On Being A Copyfighter

  • 23
  • December
  • 2013

The biggest compliment I ever received was from an art director at Tracy Locke. “Your writing has balls,” she said at a party after a couple of beers. When I asked her to clarify, she said quickly before her beer reached her lips, “It’s just never safe.” Every writer has their own style. For me that style has always been using humor to make a point about a product’s promise. It has also been to use an interrupter to engage the reader so that he or she will be interested enough to listen to my radio spot or look at our digital ad. Interrupters are simply any element that makes someone stop and think a moment about what’s being said or written. I once wrote a radio spot for a casino doing a Saint Paddy’s Day promotion. They had leprechauns on the casino floor passing out gold coins, and I asked my account director to find out how tall the leprechauns were. Come to find out, the leprechauns were just average sized men. I crafted a spot that focused on the height of the leprechauns to tell the story of the casino passing out free gold coins. “Come to our Acme Casino where you will see the largest leprechauns in the world. They’re about the average height of a normal man, but in terms of leprechauns, they’re giant! At least 5 feet 7 inches tall, the size of an average man!” Every spot needs an angle to create interest and sometimes you have to think creatively about how to get one.

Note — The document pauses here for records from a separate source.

O 3.283 9.726 1.751
O 3.289 2.08 1.948
Zn 1.343 9.765 1.961
O 1.041 4.013 2.296
O 9.438 7.529 2.41
O 5.841 0.155 2.482
O 0.864 0.851 2.57
O 8.831 10.584 2.562
Zn 8.458 5.759 2.678
In 5.317 2.166 2.84
O 6.531 5.624 2.79
O 3.948 7.307 3.18
Zn 4.09 5.219 3.43
Ga 10.313 0.163 3.481
Ga 2.325 1.595 3.502
Zn 8.838 2.8 3.511
O 0.577 6.561 3.625
O 0.223 9.501 3.631
In 4.274 9.52 3.589
O 7.15 2.029 4
O 9.427 4.56 4.032
Ga 10.197 7.779 4.106
O 6.148 8.976 4.222
In 7.249 10.753 4.165
O 3.561 0.446 4.318
O 4.707 3.58 4.265
In 0.642 4.482 4.33
Zn 2.322 7.174 4.309
O 10.057 1.588 4.58
In 6.388 6.933 4.552
O 2.64 5.332 4.846
O 1.773 2.626 4.937
O 8.528 7.175 5.001
O 2.901 8.802 5.223
Zn 1.136 9.571 5.388
O 8.875 10.229 5.518
In 6.308 2.965 5.679
O 6.834 5.087 5.808
O 10.84 8.146 5.899
O 6.343 0.529 6.037
Zn 4.313 0.546 6.103
In 8.964 5.085 6.056
In 3.161 3.939 6.216
O 5.014 7 6.162
O 0.115 4.913 6.33
In 9.192 1.095 6.414
Zn 1.174 1.663 6.575
O 4.53 2.42 6.682
O 8.134 3.009 6.777
In 8.877 8.465 6.786
O 1.167 10.731 6.894
Zn 0.398 6.641 7.098
In 3.828 8.321 7.137
Zn 5.789 5.707 7.343
O 10.575 2.068 7.565
O 9.362 6.498 7.659
O 4.286 10.338 7.702
O 2.149 2.886 7.797
O 7.146 8.772 7.849
O 1.782 7.841 7.925
In 6.438 10.775 8.031
O 4.198 4.791 8.104
O 8.424 0.499 8.339
Ga 0.995 9.552 8.271
In 8.04 2.572 8.837
In 4.087 2.694 8.757
O 10.233 9.255 8.833
O 6.064 1.849 8.995
In 0.435 3.103 9.119
O 6.58 5.899 9.129
Zn 8.613 5.671 9.232
O 4.316 7.921 9.265
O 9.403 3.936 9.678
In 6.569 8.029 9.738
O 1.904 9.768 9.894
Zn 2.351 7.616 9.965
In 4.049 10.144 9.997
In 9.395 0.042 10.123
O 3.424 1.222 10.12
In 4.675 5.569 10.121
O 6.151 10.081 10.135
O 10.917 1.411 10.37
O 1.887 3.821 10.447
O 8.568 7.262 10.409
Ga 10.191 8.125 10.361
O 0.544 6.944 10.533
Zn 1.606 0.566 10.722
O 4.697 3.531 10.742
O 8.04 1.619 10.871
Zn 6.039 1.914 10.995
O 3.129 6.341 11.297
O 9.946 9.596 11.517
Ga 3.123 2.832 11.567
O 6.082 6.762 11.613
In 1.286 5.379 11.788
In 9.287 2.867 11.908
Zn 8.039 6.354 12.096
O 3.821 9.844 12.109
O 2.13 1.483 12.362
O 10.889 3.95 12.43
O 8.037 4.517 12.517
O 5.313 1.571 12.741
O 5.55 7.142 12.949
O 3.132 4.164 12.993
Zn 5.202 10.677 13.047
O 10.053 1.396 13.331
Zn 3.887 6.05 13.259
O 8.494 7.844 13.254
Ga 9.884 9.082 13.314
O 0.56 8.39 13.59
In 2.478 9.368 13.58
Ga 0.871 1.423 13.663
H 2.79 3.823 13.836
O 0.925 5.645 13.935
Al 10.993 4.212 14.17
Al 7.718 4.321 14.247
O 2.902 7.419 14.154
Ga 5.847 2.409 14.276
O 7.71 2.496 14.396
O 5.82 4.25 14.39
In 6.91 8.156 14.51
O 6.239 10.186 14.546
O 1.372 10.9 14.525
O 0.994 2.896 14.765
Al 0.967 7.128 14.832
O 9.441 10.004 14.846
O 9.47 4.539 14.969
In 9.106 1.107 15.222
O 7.414 5.856 15.255
O 10.257 7.281 15.663
O 3.074 9.339 15.722
O 5.216 1.543 15.828
Al 5.624 5.474 15.825
O 3.876 5.696 15.791
O 5.515 7.467 15.901
Al 9.051 6.027 15.981
Al 3.527 7.54 15.96
Al 9.746 8.917 16.238
Al 1.799 10.453 16.239
Al 6.087 10.955 16.156
O 2.919 3.421 16.445
O 1.798 6.83 16.369
O 8.056 8.346 16.532
Al 1.218 2.614 16.582
O 7.718 0.412 16.706
O 10.339 2.061 16.678
Al 2.374 5.125 16.682
O 1.973 1.054 16.89
O 0.27 9.658 16.927
Al 4.484 2.812 16.954
O 5.709 4.138 17.111
O 0.569 4.278 17.085
O 5.492 9.743 17.297
Al 6.511 8.081 17.445
Al 9.742 3.563 17.452
O 8.897 5.153 17.499
O 7.982 2.902 17.828
O 3.829 7.715 17.872
Al 7.205 4.549 18.076
O 6.681 6.352 18.053
O 2.584 10.201 18.242
Al 7.847 1.221 18.296
Al 4.101 9.37 18.321
O 4.19 1.924 18.427
O 2.521 5.256 18.459
Al 2.498 1.063 18.708
Al 0.808 9.569 18.666
O 1.381 2.528 18.791
Al 2.668 6.922 18.932
Al 1.074 4.351 19.076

I’ve always been guilty of writing for myself. And I’m a very tough critic. If a client asks me to write something that simply doesn’t add up or isn’t funny, I will rewrite and rewrite and rewrite until they cave. Ultimately, I’ve found that’s the best way to keep clients. Because in the short run, some clients may like the safe writing. But not in the long run. It’s the writers that really care about the copy they’re writing, those who constantly evaluate whether the words represent the product in the best way possible. Give me a difficult writer any day over an easy one who never pushes back; I want someone who fights for their copy because they really believe in it. I always find an angle that hopefully entertains the reader. One that wraps my communication around the product’s promise in an interesting way. I want writing with balls. It has nothing to do with sexual innuendos. It has to do with a writer who is not scared. Thanks slightly inebriated art director who shall remain unnamed, I thank you for your compliment.